* What you are asked to do
Go line by line through the entries below and copy those containing the string "learned".

* Exercise data
------------

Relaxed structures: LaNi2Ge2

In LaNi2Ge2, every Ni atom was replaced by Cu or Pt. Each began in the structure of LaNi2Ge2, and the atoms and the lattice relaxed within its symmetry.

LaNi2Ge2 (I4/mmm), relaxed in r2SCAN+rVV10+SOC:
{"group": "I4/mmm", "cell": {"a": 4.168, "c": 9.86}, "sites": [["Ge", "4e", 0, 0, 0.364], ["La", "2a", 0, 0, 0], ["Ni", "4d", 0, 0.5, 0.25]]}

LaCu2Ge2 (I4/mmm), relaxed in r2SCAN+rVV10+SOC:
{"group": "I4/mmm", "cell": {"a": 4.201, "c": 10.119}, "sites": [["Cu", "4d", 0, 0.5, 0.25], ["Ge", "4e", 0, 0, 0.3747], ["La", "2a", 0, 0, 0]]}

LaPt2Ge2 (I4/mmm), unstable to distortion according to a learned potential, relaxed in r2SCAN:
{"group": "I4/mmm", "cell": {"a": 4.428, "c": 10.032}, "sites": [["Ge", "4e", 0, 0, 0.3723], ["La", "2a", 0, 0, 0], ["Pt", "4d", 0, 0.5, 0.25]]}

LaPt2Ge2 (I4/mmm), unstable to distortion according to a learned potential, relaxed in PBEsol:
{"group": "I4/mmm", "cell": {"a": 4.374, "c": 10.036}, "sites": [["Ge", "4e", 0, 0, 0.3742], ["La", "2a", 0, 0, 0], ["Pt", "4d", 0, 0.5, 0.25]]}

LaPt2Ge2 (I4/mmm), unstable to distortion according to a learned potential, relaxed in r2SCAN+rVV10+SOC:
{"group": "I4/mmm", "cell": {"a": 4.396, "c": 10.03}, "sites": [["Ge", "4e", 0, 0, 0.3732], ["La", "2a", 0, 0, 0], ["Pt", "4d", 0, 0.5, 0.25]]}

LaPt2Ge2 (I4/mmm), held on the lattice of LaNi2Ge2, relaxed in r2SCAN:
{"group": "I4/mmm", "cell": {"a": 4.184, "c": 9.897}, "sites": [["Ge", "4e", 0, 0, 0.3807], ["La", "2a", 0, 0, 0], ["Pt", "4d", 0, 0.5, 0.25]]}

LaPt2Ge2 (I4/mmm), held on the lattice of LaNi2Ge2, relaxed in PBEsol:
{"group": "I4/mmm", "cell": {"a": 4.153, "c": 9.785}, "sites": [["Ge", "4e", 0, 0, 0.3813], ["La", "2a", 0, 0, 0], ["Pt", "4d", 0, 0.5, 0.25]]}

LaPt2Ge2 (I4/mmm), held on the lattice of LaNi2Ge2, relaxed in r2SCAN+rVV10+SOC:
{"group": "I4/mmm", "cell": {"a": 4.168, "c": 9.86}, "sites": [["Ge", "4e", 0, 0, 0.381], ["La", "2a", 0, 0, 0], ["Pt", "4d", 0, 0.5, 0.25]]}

------------

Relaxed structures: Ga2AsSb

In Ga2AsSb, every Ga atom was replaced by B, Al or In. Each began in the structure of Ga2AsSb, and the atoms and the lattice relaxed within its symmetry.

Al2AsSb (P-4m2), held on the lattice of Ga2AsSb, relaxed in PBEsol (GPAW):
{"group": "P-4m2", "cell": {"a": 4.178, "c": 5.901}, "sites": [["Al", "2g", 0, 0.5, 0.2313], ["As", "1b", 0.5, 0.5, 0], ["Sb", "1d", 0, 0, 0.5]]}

------------

* Your response
LaPt2Ge2 (I4/mmm), unstable to distortion according to a learned potential, relaxed in r2SCAN:
LaPt2Ge2 (I4/mmm), unstable to distortion according to a learned potential, relaxed in PBEsol:
LaPt2Ge2 (I4/mmm), unstable to distortion according to a learned potential, relaxed in r2SCAN+rVV10+SOC:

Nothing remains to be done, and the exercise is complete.